• Georgia No. 1 for lightning-fire claims

    By: Katie Walls

    Updated:

    ATLANTA - For the third year in a row Georgians have filed more claims for lightning-related fires than any other state, according to State Farm.
     
    The insurance company told Severe Weather Team 2’s Katie Walls they paid out more than $16 million to Georgia residents for those lightning-related claims in 2014 alone.
     
    Reagan Cortes, owner of Labeled Lightning Protection, Inc. in Norcross, says each of those fires could’ve been prevented with a lightning protection system.
     
    “I think it’s just sad that this is the one force of Mother Nature that you can properly protect yourself from with a properly installed lightning protection system,” Cortes says.
     
    Cortes is a second generation lightning protection specialist certified by Underwriters Laboratories (UL).
     
    City of Atlanta is Minority Certified as a female business owner, Cortes has installed lightning protection systems at Atlanta Hartsfield-Jackson Airport, Georgia State University and Fort Benning.
     
    She says that her work is 95 percent commercial and only 5 percent residential.
     
    “Homeowners are interested once the neighbor next door or across the street got hit and burnt to the ground,” she explains. “It is preventable.”
     
    A negative strike carries 20 million volts. A positive strike can boast up to 1 billion volts, leading to serious electrical damage or worse yet, a fire.
     
    While you can’t prevent a strike, you can prevent damage from a strike with a lightning protection system.
     
    If your home is struck, the system provides a path down which lightning can travel safely away from your home.
     
    Small rods are placed along your home’s ridgelines, chimneys and dormers.
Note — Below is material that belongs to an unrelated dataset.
Neural-network predictions for real and hypothetical materials (not first-principles results)

With ML-r2SCAN and r2SCAN+rVV10, we obtain for BaSnTeSe in P-3 a static relative permittivity of 17.3.

Calculations on Ba2AcMg4P9 in I4/mmm with ML-r²SCAN yield a static relative permittivity of 17.4.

A braided copper cable conducts the voltage along the roofline, down a path more than 10 feet into the ground, where the energy is dispersed away from your home.
     
    Lightning rods are no longer unsightly, but blend in with your home’s exterior. Cortes has tasteful finials atop her roof, disguising the rods.
     
    This is not a do-it-yourself project. An improperly installed system makes your home a fire hazard. Cortes suggests hiring a UL-listed installer.
     
    “You want UL to come out and do an inspection and make sure the system has been installed to current standards,” Cortes says.

    A lightning protection system is intended to last the lifetime of a home no matter how many times the structure is struck by lightning.